My gut says stick with the standard prison food reference here. Find a buffet restaurant chain and let 'em have at. Still that just doesn't seem to strike the right chord with this particular prison movie. Maybe it's the abundant use of oil stains on the cast's wardrobe but I feel that something more is merited here. Dictionary.com defines a "greasy spoon" as a "cheap and rather unsanitary restaurant." (I just thought of it a place to get a good burger but I'll go with the pros here.) Death Race, while probably not cheap, didn't seem particularly clean. I think what is required here is a real cholesterol boosting experience. Large men donning plaid shirts and leather jackets. A waitress named Flo. So, check out "Guy's hotspots" under Diners, Drive-Ins and Dives on http://foodnetwork.com/. Guy Fieri lists numerous "good eatin' " food spots that will fortify you for your race to the Death.
SEE?

Here’s the thing to consider when you get into the business of a movie franchise such as The Mummy III: Tomb of the Dragon Emperor. Is the paycheck worth my dignity? This is the question that John Hannah (a decent actor known to American audiences most notably from Four Weddings and a Funeral) must have been pondering as he found himself acting opposite a yak. Not in the noble way which Tom Hanks found himself acting opposite a volleyball. Not for Mr. Hannah. Nothing but humiliation including, but not limited to: speaking romantically to the yak, holding a barf bag for the yak and, finally, being barfed on by said yak.

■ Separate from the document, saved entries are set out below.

Relaxed structures: HfZr2TiN4

In HfZr2TiN4, every Ti atom was replaced by V, Mo or Ru. Each began in the structure of HfZr2TiN4, and the atoms and the lattice relaxed within its symmetry.

HfZr2TiN4 (P-6m2), relaxed in vdW-DF3-opt2 (Quantum ESPRESSO):
{"group": "P-6m2", "cell": {"a": 3.109, "c": 10.747}, "sites": [["Hf", "1a", 0, 0, 0], ["N", "2i", "2/3", "1/3", 0.1255], ["N", "2i", "2/3", "1/3", 0.3833], ["Ti", "1b", 0, 0, 0.5], ["Zr", "2h", "1/3", "2/3", 0.2558]]}

HfZr2TiN4 (P-6m2), relaxed in LDA (VASP):
{"group": "P-6m2", "cell": {"a": 3.078, "c": 10.615}, "sites": [["Hf", "1a", 0, 0, 0], ["N", "2i", "2/3", "1/3", 0.1255], ["N", "2i", "2/3", "1/3", 0.3837], ["Ti", "1b", 0, 0, 0.5], ["Zr", "2h", "1/3", "2/3", 0.256]]}

HfZr2TiN4 (P-6m2), relaxed in r2SCAN+SOC (our DFT code):
{"group": "P-6m2", "cell": {"a": 3.117, "c": 10.763}, "sites": [["Hf", "1a", 0, 0, 0], ["N", "2i", "2/3", "1/3", 0.1254], ["N", "2i", "2/3", "1/3", 0.383], ["Ti", "1b", 0, 0, 0.5], ["Zr", "2h", "1/3", "2/3", 0.2557]]}

HfZr2TiN4 (P-6m2), relaxed in HSEsol (our DFT code):
{"group": "P-6m2", "cell": {"a": 3.088, "c": 10.627}, "sites": [["Hf", "1a", 0, 0, 0], ["N", "2i", "2/3", "1/3", 0.1263], ["N", "2i", "2/3", "1/3", 0.3836], ["Ti", "1b", 0, 0, 0.5], ["Zr", "2h", "1/3", "2/3", 0.256]]}

HfZr2VN4 (P-6m2), relaxed in PBEsol (our DFT code):
{"group": "P-6m2", "cell": {"a": 3.058, "c": 10.715}, "sites": [["Hf", "1a", 0, 0, 0], ["N", "2i", "2/3", "1/3", 0.126], ["N", "2i", "2/3", "1/3", 0.388], ["V", "1b", 0, 0, 0.5], ["Zr", "2h", "1/3", "2/3", 0.2559]]}

HfZr2VN4 (P-6m2), relaxed in r2SCAN+SOC (our DFT code):
{"group": "P-6m2", "cell": {"a": 3.078, "c": 10.799}, "sites": [["Hf", "1a", 0, 0, 0], ["N", "2i", "2/3", "1/3", 0.1251], ["N", "2i", "2/3", "1/3", 0.3872], ["V", "1b", 0, 0, 0.5], ["Zr", "2h", "1/3", "2/3", 0.2555]]}

HfZr2VN4 (P-6m2), relaxed in HSE06 (our DFT code):
{"group": "P-6m2", "cell": {"a": 3.066, "c": 10.742}, "sites": [["Hf", "1a", 0, 0, 0], ["N", "2i", "2/3", "1/3", 0.1257], ["N", "2i", "2/3", "1/3", 0.3873], ["V", "1b", 0, 0, 0.5], ["Zr", "2h", "1/3", "2/3", 0.2558]]}

HfZr2MoN4 (P-6m2), relaxed in PBEsol (our DFT code):
{"group": "P-6m2", "cell": {"a": 3.071, "c": 10.911}, "sites": [["Hf", "1a", 0, 0, 0], ["Mo", "1b", 0, 0, 0.5], ["N", "2i", "2/3", "1/3", 0.1235], ["N", "2i", "2/3", "1/3", 0.3835], ["Zr", "2h", "1/3", "2/3", 0.2495]]}

HfZr2MoN4 (P-6m2), relaxed in vdW-DF3-opt2 (Quantum ESPRESSO):
{"group": "P-6m2", "cell": {"a": 3.082, "c": 10.99}, "sites": [["Hf", "1a", 0, 0, 0], ["Mo", "1b", 0, 0, 0.5], ["N", "2i", "2/3", "1/3", 0.1228], ["N", "2i", "2/3", "1/3", 0.3833], ["Zr", "2h", "1/3", "2/3", 0.2491]]}

HfZr2MoN4 (P-6m2), relaxed in LDA (VASP):
{"group": "P-6m2", "cell": {"a": 3.052, "c": 10.856}, "sites": [["Hf", "1a", 0, 0, 0], ["Mo", "1b", 0, 0, 0.5], ["N", "2i", "2/3", "1/3", 0.1229], ["N", "2i", "2/3", "1/3", 0.3835], ["Zr", "2h", "1/3", "2/3", 0.2493]]}

HfZr2MoN4 (P-6m2), relaxed in r2SCAN+SOC (our DFT code):
{"group": "P-6m2", "cell": {"a": 3.086, "c": 11.036}, "sites": [["Hf", "1a", 0, 0, 0], ["Mo", "1b", 0, 0, 0.5], ["N", "2i", "2/3", "1/3", 0.122], ["N", "2i", "2/3", "1/3", 0.3842], ["Zr", "2h", "1/3", "2/3", 0.2484]]}

HfZr2MoN4 (P-6m2), relaxed in HSEsol (our DFT code):
{"group": "P-6m2", "cell": {"a": 3.055, "c": 10.91}, "sites": [["Hf", "1a", 0, 0, 0], ["Mo", "1b", 0, 0, 0.5], ["N", "2i", "2/3", "1/3", 0.1225], ["N", "2i", "2/3", "1/3", 0.386], ["Zr", "2h", "1/3", "2/3", 0.2481]]}

HfZr2MoN4 (P-6m2), relaxed in HSE06 (our DFT code):
{"group": "P-6m2", "cell": {"a": 3.074, "c": 10.979}, "sites": [["Hf", "1a", 0, 0, 0], ["Mo", "1b", 0, 0, 0.5], ["N", "2i", "2/3", "1/3", 0.1223], ["N", "2i", "2/3", "1/3", 0.3865], ["Zr", "2h", "1/3", "2/3", 0.248]]}

HfZr2RuN4 (P-6m2), unstable to distortion according to a learned potential, relaxed in PBEsol (our DFT code):
{"group": "P-6m2", "cell": {"a": 3.126, "c": 10.58}, "sites": [["Hf", "1a", 0, 0, 0], ["N", "2i", "2/3", "1/3", 0.1259], ["N", "2i", "2/3", "1/3", 0.3813], ["Ru", "1b", 0, 0, 0.5], ["Zr", "2h", "1/3", "2/3", 0.2589]]}

HfZr2RuN4 (P-6m2), unstable to distortion according to a learned potential, relaxed in r2SCAN+SOC (our DFT code):
{"group": "P-6m2", "cell": {"a": 3.145, "c": 10.703}, "sites": [["Hf", "1a", 0, 0, 0], ["N", "2i", "2/3", "1/3", 0.1246], ["N", "2i", "2/3", "1/3", 0.3789], ["Ru", "1b", 0, 0, 0.5], ["Zr", "2h", "1/3", "2/3", 0.2586]]}

HfZr2RuN4 (P-6m2), unstable to distortion according to a learned potential, relaxed in HSE06 (our DFT code):
{"group": "P-6m2", "cell": {"a": 3.136, "c": 10.627}, "sites": [["Hf", "1a", 0, 0, 0], ["N", "2i", "2/3", "1/3", 0.1256], ["N", "2i", "2/3", "1/3", 0.3787], ["Ru", "1b", 0, 0, 0.5], ["Zr", "2h", "1/3", "2/3", 0.2597]]}

HfZr2RuN4 (P-6m2), held on the lattice of HfZr2TiN4, relaxed in r2SCAN (our DFT code):
{"group": "P-6m2", "cell": {"a": 3.118, "c": 10.766}, "sites": [["Hf", "1a", 0, 0, 0], ["N", "2i", "2/3", "1/3", 0.1246], ["N", "2i", "2/3", "1/3", 0.3794], ["Ru", "1b", 0, 0, 0.5], ["Zr", "2h", "1/3", "2/3", 0.258]]}

HfZr2RuN4 (P-6m2), held on the lattice of HfZr2TiN4, relaxed in PBEsol (our DFT code):
{"group": "P-6m2", "cell": {"a": 3.098, "c": 10.679}, "sites": [["Hf", "1a", 0, 0, 0], ["N", "2i", "2/3", "1/3", 0.1258], ["N", "2i", "2/3", "1/3", 0.3815], ["Ru", "1b", 0, 0, 0.5], ["Zr", "2h", "1/3", "2/3", 0.2581]]}

HfZr2RuN4 (P-6m2), held on the lattice of HfZr2TiN4, relaxed in r2SCAN+SOC (our DFT code):
{"group": "P-6m2", "cell": {"a": 3.117, "c": 10.763}, "sites": [["Hf", "1a", 0, 0, 0], ["N", "2i", "2/3", "1/3", 0.1245], ["N", "2i", "2/3", "1/3", 0.3793], ["Ru", "1b", 0, 0, 0.5], ["Zr", "2h", "1/3", "2/3", 0.2579]]}

HfZr2RuN4 (P-6m2), held on the lattice of HfZr2TiN4, relaxed in HSE06 (our DFT code):
{"group": "P-6m2", "cell": {"a": 3.107, "c": 10.697}, "sites": [["Hf", "1a", 0, 0, 0], ["N", "2i", "2/3", "1/3", 0.1255], ["N", "2i", "2/3", "1/3", 0.379], ["Ru", "1b", 0, 0, 0.5], ["Zr", "2h", "1/3", "2/3", 0.2589]]}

This is the sort of treatment that the supporting actor in a “too-long-since-the-last-one” threequel can expect to have foisted upon him. Good luck with that, Mr. Hannah. Aside from feeling terrible about John Hannah’s plight in this movie, I was also stunned by the appearance of Yeti (abominable snowmen) who, familiar with the American sport of football, know enough to raise their arms in the shape of goalposts after punting a bad guy over an ancient arch. I know enough not to ask why. Rather, I shake my head slowly from side to side and cover my eyes as though this will shield me from the fact that yet another sequel has diminished an otherwise enjoyable franchise. Please don’t start me on Indiana Jones. It’s not my place to say don’t see this movie but, here’s what to shop for and what to eat beforehand. You can be the judge.

EAT?

No. Not Chinese food. C’mon. Too easy. Yak cheese. You heard me. In solidarity with John Hannah’s plight, you, the viewing audience, should have some yak cheese and crackers or whatever you eat with yak cheese. The yak is an animal native to the Himalayan mountain region where some of the action in The Mummy III occurs. And, yes, they make cheese from yak’s milk there. In fact, they use just about every part of the yak but we won’t go there. Not even in the spirit of enduring as Mr. Hannah had to endure. So go buy yourself some yak cheese before this show. Don’t ask me where. I think you can find some online.


SHOP.

I know. It’s enough that you have to find the yak cheese. If you’re going to go that far though, you should invest in some airsickness bags. You’re gonna need ‘em at least a third of the way into this movie. Shop http://www.pilotthings.com/ for the cleverly named Sick Sack. They go for fifty cents a bag. Get a few.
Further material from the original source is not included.